The two major incidents during my stay at Shemya were the loss of Rivet Ball and Rivet Amber.
On the night that Rivet Ball was lost the winds were up and the runway was icy. In the Rivet Amber hangar we were told that Rivet Amber was going to divert to Eielson. Rivet Amber, even with fan-jets and thrust reversers, had to have a much lower threshold of crosswinds to land than Rivet Ball. We didn't mind this news in the Amber hangar since when the plane was gone the ground crew could screw off. We heard the sound of Rivet Ball landing. Sometime later Dick Maddux came running into our rec room crying, "Ball went off the end of the runway and has broken its back.
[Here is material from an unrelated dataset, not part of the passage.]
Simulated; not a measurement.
{"formula": "Cu5Au6In", "space_group": "P2/m", "property": "plasma frequency and Fermi velocity", "method": {"name": "r²SCAN", "program": "The DFT code and BoltzTraP2 26.3.1", "known_error": "In our tests on 28 metals, its plasma frequencies missed the measured ones by 13% in the median and were mostly too high, most of all in the magnets Fe and FeSn, at 1.7 and 2.6 times the measured."}, "notes": ["BoltzTraP2 interpolated the bands from 6588 irreducible k-points. The sums over the Fermi surface are at 300 K, without spin–orbit coupling. The plasma frequency is Drude's, unscreened. All electrons are taken to have one mean free path λ, which isn't calculated. Correlations that make electrons heavier are left out."], "values": {"plasma_frequency_eV": 7.66, "rms_fermi_velocity_1e5_m_per_s": 11.0, "resistivity_times_mean_free_path_1e-16_ohm_m2": 9.47, "lowest_plasma_frequency_eV": 7.43, "highest_plasma_frequency_eV": 7.78, "resistivity_times_mean_free_path_along_best_axis_1e-16_ohm_m2": 9.18, "resistivity_times_mean_free_path_along_worst_axis_1e-16_ohm_m2": 10.1}, "structure": {"cell": {"a": 4.589, "b": 5.895, "c": 6.907, "beta": 100.1}, "sites": [["Cu", "1a", 0, 0, 0], ["Cu", "2m", 0.2999, 0, 0.6782], ["Cu", "2n", 0.3086, 0.5, 0.6732], ["Au", "2j", 0.5, 0.2387, 0], ["Au", "4o", 0.2025, 0.2452, 0.3513], ["In", "1b", 0, 0.5, 0]], "relaxed_in": "r²SCAN", "starting_structure": "a calculated one from the Alexandria database"}, "ground_state": {"method": "r²SCAN", "program": "dft", "energy_above_hull_meV_per_atom": 27, "magnetic_order": "none"}, "notes_on_the_results": {"notes": ["The plasma frequency is 7.78 eV along b, 7.76 at 5° from the normal to the bc plane and 7.43 at 5° from c, with a root mean square of 7.66. On their own k-mesh, these sums have 0.29 states per eV and atom at the Fermi level.", "The resistivity times λ is 9.18 × 10⁻¹⁶ Ω m² along b, 9.22 along a and 10.1 normal to the ab plane, with a harmonic mean of 9.47."]}, "run_times": {"this_property": ["r²SCAN single point with band energies, 21 runs (12 atoms, 270 k-points): from 17 s (bands at 581 k-points) to 51 s (bands at 732 k-points) on 16 vCPUs (AMD EPYC), summing to 10 min.", "BoltzTraP2, band interpolation and Boltzmann transport, 4 runs (12 atoms, 8 bands): from 16 s (324 irreducible k-points) to 35 s (2,325 irreducible k-points) on 4 vCPUs (AMD EPYC), summing to 91 s.", "BoltzTraP2, band interpolation and Boltzmann transport (12 atoms, 8 bands, 6,588 irreducible k-points): 2.4 min on 32 vCPUs (AMD EPYC).", "Together these used 4.1 vCPU-hours."]}}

Everyone is OK!" Later I recall Russ Howard with his hands burned and bandaged from sliding down the rear hatch escape rope describing the incident with his engaging humor and giggle in his voice. Poor Maj Achor, the Ball pilot, was sitting there with a smile listening to this but his eyes telling us that his mind was on other events. I admired his presence of mind that when he saw that a crash was unavoidable to kill all power to prevent a fire. The survivor's said that fuel was spouting from a breach in the wing. I believe that Maj Achor along with his co-pilot Capt. Usto Schulz (aka SAM) saved their crew.